- _DOCUMENT SEGMENT_
▬▬▬▬▬▬▬▬▬▬

Moreover, the voltage, current, energy and power demands required for practical application can be met by connecting multiple MSCs in series or in parallel. Our facile screen-printing technique provides a simple solution for such requirement. It is worth noting that when compared to most reported literatures in which the MSCs are connected via external metal wires or conductive tapes, our printed RuO2·xH2O–AgNW–rGO-based electrode lines positioned between the adjacent MSCs can be directly used as local electrical interconnects to connect MSCs in series or in parallel without any additional metal-based contact or current collectors thanks to their high electrical conductivity. Two RArG-4-200 MSCs are assembled in series (Fig. 6a) and in parallel (Fig. 6d) with equivalent circuits shown in the insets to demonstrate the feasibility for practical applications. As expected, the operating voltage increased by a factor of 2 when referenced to a single device, demonstrated by a rectangular CV curve with voltage window up to 2.0 V and the maintenance of a similar charge/discharge time at a fixed current density when two devices are connected in series (Fig. 6b and c). Compared with a single device, the current density of the CV curve also exhibits a factor of two increase at the same scan rate of 100 mV s−1 when two MSC devices are connected in parallel (Fig. 6e). While the charge/discharge time is doubled under the same operating voltage window, the specific capacitance is also doubled (Fig. 6f), which further lends credence to the excellent scalability of the RArG-4-200 MSCs.


image file: c8qm00639c-f6.tif
Fig. 6 Schematic circuit diagram and digital camera images showing the assembly of two single micro-devices connected in (a) series and (d) parallel configurations. Typical CV curves of the (b) series and (e) parallel micro-devices at a scan rate of 100 mV s−1, respectively, compared with those with single micro-devices. GCD curves of two RArG-4-200 MSC devices connected in (c) series and in (f) parallel, and comparison with a single device at the same current of 0.42 mA cm−1.

▬▬▬▬▬▬▬▬▬▬

- _WHAT IS BEING ASKED_
Using the passage on connecting RArG-4-200 MSCs, what are the answers to these?
1. What can serve directly as local electrical interconnects between adjacent MSCs?
2. How high does the voltage window of the CV curve reach when two devices are connected in series?
3. Which panels of Fig. 6 show GCD curves?

▬▬▬▬▬▬▬▬▬▬

First-principles data

| Formula | Space group | Case | Method | Result |
|---|---|---|---|---|
| CuAlSnSe4 | I-4 | - | DFT-HSE06 | lattice parameter a 5.653 angstrom; c lattice constant 11.10 angstrom; density 4.918 g/cm^3; ⟨dNN⟩ 2.432 angstrom |
| HfCu4Cd | F-43m | - | MACE-MPA-0 (machine-learned potential) | bulk elastic modulus 125 GPa |
| Ca5Au4Mg | P4/mmm | - | SevenNet-0 (machine-learned potential) | frequency of the lowest Γ-point optical mode (negative values denote imaginary frequencies) 26.07 cm-1 |
| SrCaSnPbTe4 | P2/m | +2% uniaxial strain along [010] | DFT-HSE06 | longest Pb–neighbour distance in the first coordination sphere 3.302 angstrom; average transverse strain -0.576 % |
{"compound": "hydrogen-passivated germanium (001) 2×1 surface at −1.5% strain parallel to the surface", "system": "reaction H* + H* → H2(g) (recombinative desorption) with one atom from each of two neighbouring top atoms that aren't dimerised (GeH-H and GeH-H), 2.48 nm² cell", "method": "HSE06-D3(BJ)//r2SCAN+rVV10", "remark": "not checked against measurements", "E_rxn to fully separated products [eV]": 0.00, "reaction energy, final state = products on the surface before desorption [eV]": -0.02, "desorption energy of the gaseous product [eV]": 0.02}
{"compound": "reaction Ni(tmeda)Cl2* + H* → Ni(tmeda)Cl* + HCl* on Ni/Si-terminated NiSi(111)", "system": "tmeda: tetramethylethylenediamine", "method": "optB88-vdW//rev-vdW-DF2", "remark": "this method puts whole depositions too far uphill", "reaction energy at infinite separation of the adsorbed species [eV]": -0.02}
{"compound": "elementary step CH3CH2CH2* → CH3CHCH2* + H* on the N-terminated (10-11) surface of ε-phase TaN", "method": "r2SCAN+rVV10//rev-vdW-DF2", "remark": "not checked against measurements", "reaction energy at infinite separation of the adsorbed species [eV]": -0.94}
{"compound": "Si0.5Ge0.5(100)-(2×1), with one F on each dimer atom", "system": "etch step (*Ge)(*Si)SiF2 + F(g) → (*Si)SiF3 + *Ge• (F• breaking the Si-Ge back bond, from the Si side; once the site has reacted with 1 F2), at a site where one Si atom starts bonded to F at 1.59, F at 1.59, Si at 2.34, Ge at 2.38 Å, 1.22 nm² cell", "method": "RPBE//r2SCAN+rVV10", "remark": "not checked against measurements; its electronic state is in doubt; one random arrangement of the alloy", "reaction energy from the separated reactants to the product [eV]": -3.74}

Computed values

Compound, Space group, Case, Functional, Magnetic moment [μB per atom], lab value
β-oxygen (O), -, "+2% biaxial strain in the (0001) plane, other dimensions held", DFT-LDA, 1.0, -
Co-Pd compound CoPd3, No. 129, -, PBEsol+SOC, 0.6, "CoPd3 (alloy, Fm-3m): saturation moment per atom 0.85 μB (magnetic induction)"
calcium cobalt antimonide CaCoSb2, No. 129, at 6 GPa, HSE, 0.4, -
chromium bismuth telluride Cr2BiTe6, No. 162, spins alternating (0001) planes, DFT-LDA, 0.0, -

{"formula": "Pb₅HgTe₆", "sg": "C2/m", "case": "neutral Pb vacancy (site 3 of 3), 36-atom cell, chemical potentials of the pure elements", "xc": "r²SCAN", "remark": "doubtful: the cell's symmetry or starting geometry may have kept it from a lower structure", "formation energy [eV]": 1.84}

{"compound": "intermediate in the aqueous oxidation of the Ge-H bond of Ge(SiH3)F2-H (a cluster model of SiGe) by H2O2", "system": "3 further explicit waters, etchant at 1 mol/L, multistep oxidation; at this point: adduct", "method": "ωB97M-V/SMD//B3LYP-D4", "Ge-H Wiberg bond order (bond to the leaving group)": 0.91, "IAO-derived charge of the germanium center [e]": 1.06, "IAO charge q(H) of the leaving atom [e]": -0.10, "Wiberg bond order (WBO) of the new germanium–oxygen bond": 0.60}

Computed values

compound  space group  method  remark  largest atom-resolved magnetic moment [μ_B]  saturation magnetisation μ_0M_s [T]  absolute DOS spin polarization at EF [%]  energy change from FM to the most stable non-FM ordering [meV per magnetic atom]
TlSnF6  R-3  DFT (r2SCAN)  -  0.22  0.00  0.00  -26
Na3Pt2  R-3c  DFT (r2SCAN)  the magnetic order is undecided  0.22  0.00  0.00  -3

Computed values

- CuMnTeS in P3m1, transition: Néel: r2SCAN fit to orders Weiss temperature θ from a fit to spin-configuration energies -428 K
- LaBiO2 in #12: r2SCAN+rVV10 formation enthalpy -2.58 eV/atom
- Pt2ThO4 (001) in #88: r²SCAN surface energy per unit area 1.34 J/m2
- Sr2Cu2O5 in #55: r²SCAN formation enthalpy -1.76 eV/atom
- LiAlV2S6 in #5: r2SCAN+rVV10 V/N 20.3 Å3/atom
- LiY2CoC2 in #136: r²SCAN G 41 GPa, Young's modulus E 107 GPa
- HBO2 in #76: a learned potential, on a structure that the potential relaxed and DFT didn't equilibrium volume V0 from ML force field relaxation only (no DFT relaxation) 6.72 Å3/atom, formation energy from a machine-learning potential on its own relaxed structure without DFT relaxation -2.047 eV/atom, energy relative to competing phases from a machine-learning potential, on a geometry optimized with the potential but not with DFT 75 meV per atom; vs observed: HBO2 (P21/c): volume = 8.88 Å³/atom (diffraction); HBO2 (phase not stated): formation enthalpy = -794.25 kJ/mol, or -2.058 eV/atom (298.15 K)
- Cu3PdSbSe5 in #156: r2SCAN+rVV10 total magnetic moment per atom 0.00 Bohr magnetons per atom
- Mn7ScS8 in #225: r²SCAN crystal density 4.10 g/cm³, formation energy with respect to competing phases 70 meV per atom, energy of cohesion 4.33 eV/atom, DOS at the Fermi level 0.21 per eV per atom
- SnMoSe5 in #143: r2SCAN+rVV10 crystal density 6.03 g/cm³, formation energy with respect to competing phases 103 meV per atom, energy of cohesion 3.69 eV/atom
- luberoite (Pt5Se4), ISPIN = 1: r2SCAN+rVV10 crystal density 11.88 g/cm³, energy of cohesion 4.68 eV/atom, DOS at the Fermi level 0.437 per eV per atom; vs observed: Pt5Se4 (luberoite, P21/c): density = 12.79 g/cm³ (measured specific gravity, synthetic)
- CoPd3Be4 in Im-3m, no spin: r²SCAN formation enthalpy -0.47 eV/atom
- FeGa2Te4 in #82: r2SCAN+rVV10 V/N 30.1 Å3/atom
- Sr2Sb2Te3 in R-3m: HSE06 with spin-orbit coupling offset of the lowest direct bandgap above the fundamental bandgap (HSE06 hybrid functional with spin–orbit interaction) 0.06 eV, Eg(HSE06) − Eg(HSE06+SOC) -0.48 eV, non-SOC HSE06 bandgap 0.00 eV
- Nb3In6Si in #12: r²SCAN V/N 23.0 Å3/atom
- BiScSnO5 in #11: r2SCAN+rVV10 crystal density 7.36 g/cm³, formation energy with respect to competing phases 18 meV per atom, energy of cohesion 5.44 eV/atom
First-principles data

Al5GaAs6 in P3m1, no. 156 by PBEsol → computed direct band gap 1.269 eV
Calculated properties

r2SCAN meta-GGA run on Sc2Se in P63/mmc finished: resistivity times mean free path, ρλ (along c) = 7.944 10⁻¹⁶ Ω m²
DFT (PBEsol) run on Pb4ZnS3Se2 in I4mm finished: formation energy = -0.49 eV/atom
HSE06 hybrid DFT run on In2GaAlAs3P in Cm finished: formation energy = -0.44 eV/atom
SCAN run on ordered Ca0.25Ba0.75 in Fm-3m finished: volume = 58.5 Å³/atom
HSE06 hybrid DFT run on Pb2Zn2S3Te in P3m1 finished: formation energy = -0.54 eV/atom
HSE06 hybrid DFT run on ScHfRuFe in F-43m finished: formation energy = -0.32 eV/atom
HSEsol run on Mg2Bi2O7 in C2/m (remark: without LO-TO splitting) finished: highest zone-center phonon = 866 cm-1
GFN1-xTB (tight binding) run on ordered Ga0.2Al0.8P in I-4 (remark: without LO-TO splitting) finished: highest zone-center phonon = 385 cm-1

First-principles data

| Formula | Space group | Functional | Result |
|---|---|---|---|
| ScIn2S4 | Imma, No. 74 | r2SCAN | E_f -1.2 eV/atom |
| CsIO3 | Pmn21 | r2SCAN | ω_LO,max 808 cm^-1 |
| compound | space group | system | functional | remark | result | measured |
|---|---|---|---|---|---|---|
| SrCaHf3O8 | Cm | - | SOGGA | doubtful | harmonic mean of the directional hole effective masses 2.333 mₑ | - |
| Cs2KMoBrF5 | I4mm | - | HSE06 | doubtful: the cell and its end members may not have kept one structure | mixing energy relative to Cs2KMoBr6 and Cs2KMoF6 in the Fm-3m structure 37.78 meV atom⁻¹ | - |
| L12 AuNi3 | - | - | HISS | - | average volume per atom 12.6 Å^3/atom | - |
| RbVCl6 | #216 | on the lattice of KVCl6 | HSE06 | - | mean distance to the closest neighbouring atom 2.403 Å; mean bond length between the Rb site and its 12 nearest neighbours 3.502 Å | - |
| Sn3TeS3Se2 | #8 | - | r²SCAN-L | - | calculated Eg 0.27 eV | - |
| HfNb | #227 | - | MACE-MPA-0 (machine-learned potential) | - | ΔHf 0.11 eV/atom | - |
| WZrMo2S8 | #187 | - | r²SCAN+D3(BJ) | - | density 5.292 g/cm^3; mean distance to the closest neighbouring atom 2.443 Å; lattice parameter along the a axis 3.261 Å; lattice parameter c 24.66 Å; mean bond length between the Zr site and its 6 nearest neighbours 2.503 Å | - |
| K2AgSbO4 | #82 | -2% biaxial strain in the (001) plane | PBEsol | - | softest optical mode frequency at q = 0 (negative if unstable) -45.55 cm^-1 | - |
| ordered ZrIn0.5Al0.5 | #123 | - | r²SCAN | - | electronic DOS in a window of about ±0.2 eV centered on the Fermi energy 0.662 states/eV per atom; mean Fermi speed 4.240 10⁵ m/s; direction-averaged ωp 4.512 eV; free-carrier plasma energy in the ab plane 5.183 eV; Drude plasma energy ħω_p along the c axis 2.709 eV; directionally averaged resistivity–mean free path product 12.87 10⁻¹⁶ Ω m² | - |
| rock-salt SrS | Fm-3m | -0.8% uniaxial strain along [111] | DD-r²SCANH | - | calculated lowest direct bandgap 4.659 eV | unstrained SrS (NaCl structure, Fm-3m): smallest direct gap = 4.83 eV (2 K, at X) |
| SrLaAg2Bi2 | P-3m1 | - | PBEsol | - | softest optical mode frequency at q = 0 (negative if unstable) 37.47 cm^-1 | - |
| Zr2PtH2 | #139 | - | PBEsol | - | softest optical mode frequency at q = 0 (negative if unstable) 120.2 cm^-1 | - |
| Zn2PtAg | #123 | - | rev-vdW-DF2 | doubtful: it includes the strain energy of another functional's geometry | ΔHf -0.27 eV/atom | - |
| Zn2N | Pnnm | - | PBEsol | - | electronic DOS in a window of about ±0.2 eV centered on the Fermi energy 0.378 states/eV per atom; shear modulus (VRH average) 21.74 GPa; Young's modulus (Voigt–Reuss–Hill average) 61.65 GPa; Poisson's ratio (Voigt–Reuss–Hill average) 0.418; vL (polycrystal) 4.797 km/s; speed of sound (shear waves, polycrystal) 1.804 km/s | - |
| Ti4AlO2S | #187 | - | LDA | - | calculated Eg 0.00 eV | - |
| SrGeF6 | #225 | +2.4% biaxial strain in the (111) plane, other dimensions held | r²SCAN | without LO-TO splitting | top zone-centre optical mode 632 cm^-1 | - |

Simulation summary

crystal  symmetry  system  functional  work function [eV]
Mg$_{2}$ZnSb$_{2}$  P3m1  (01$\bar{1}$1) surface, Sb-terminated, with Zn beneath  r2SCAN  4.80
La$_{2}$MnAgAs$_{2}$O$_{2}$  P$\bar{4}$m2  (100) surface, LaAgAsO-terminated, with LaMnAsO beneath  r2SCAN  3.45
r2SCAN+rVV10 predicts that Br2 on clean Co(0001) (coverage 1.19 per nm², reacted: split into 2 × Br (on Co), 1 Br-Br bond opened) has a shortest bond from adsorbate Br to surface Co of 2.46 Å.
DFT results

clean mixed-dimer InP(001)-(2×4) surface, neutral Zn atom on In's site, 2.77 nm² cell by r²SCAN+rVV10 (remark: this method missed its lab check; includes a rearrangement of the surface) -> segregation energy from the sixth atomic layer to the second atomic layer (a fourfold site next to one cation) (negative if favourable) 0.00 eV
compound & symmetry & system & functional & remark & result \\
\hline
amorphous In2O3 & - & O atom (bonded to 4 In; to 3 In without the defect; 2.47 Å from the defect) at interstitial H (charge -1; as H on metal; nearest metals In at 1.8 Å, In at 2.0 Å, In at 2.5 Å, In at 3.3 Å and In at 3.7 Å) & LAK on r2SCAN geometries & such values missed their lab check; a learned potential made the glass; usually not the lowest form at this charge & ¹⁷O quadrupolar coupling constant C_Q -1.50 MHz \\
gaseous PdBr⁺ & - & triplet, cation of: palladium monobromide & ωB97M-V//ωB97X-D3(BJ) & the singlet is spin-contaminated, so the true gap is probably about twice this & E(singlet) − E(triplet) 0.10 eV \\
Hf3As2 & Pnma & r2SCAN structure, axes b < c < a & GGA-PBEsol & - & specific Sharvin conductance, (111) plane 0.236 ×10¹⁵ S/m² \\
a 3-atom Ag cluster on bare α-Al2O3(0001) & - & unreacted with the surface & r2SCAN+rVV10 & this method missed its lab check; the flat form isn't level & energy of the heaped or upright form less the flat-lying form 0.20 eV \\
DFT results

compound, symmetry, functional, result
MgZn2P2, "P42/nmc, #137", DFT (r2SCAN), ρ_calc 3.75 g/cm^3; energy relative to competing phases 50 meV per atom; cohesive energy 2.72 eV per atom
Li2Mg4NiMnO8, I4/mmm, r2SCAN+rVV10, ρ_calc 4.26 g/cm^3; energy relative to competing phases 110 meV per atom; cohesive energy 5.03 eV per atom
KIrS2, "R-3m, #166", r2SCAN+rVV10, ρ_calc 6.24 g/cm^3; energy relative to competing phases -82 meV per atom; cohesive energy 4.55 eV per atom
AuOBr, "Cmme, #67", r2SCAN+D4, ρ_calc 6.57 g/cm^3; energy relative to competing phases 44 meV per atom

▬▬▬▬▬▬▬▬▬▬

- _FINISHED EXERCISE_
1. The printed RuO2·xH2O–AgNW–rGO-based electrode lines positioned between the adjacent MSCs.
2. Up to 2.0 V.
3. Panels (c) and (f).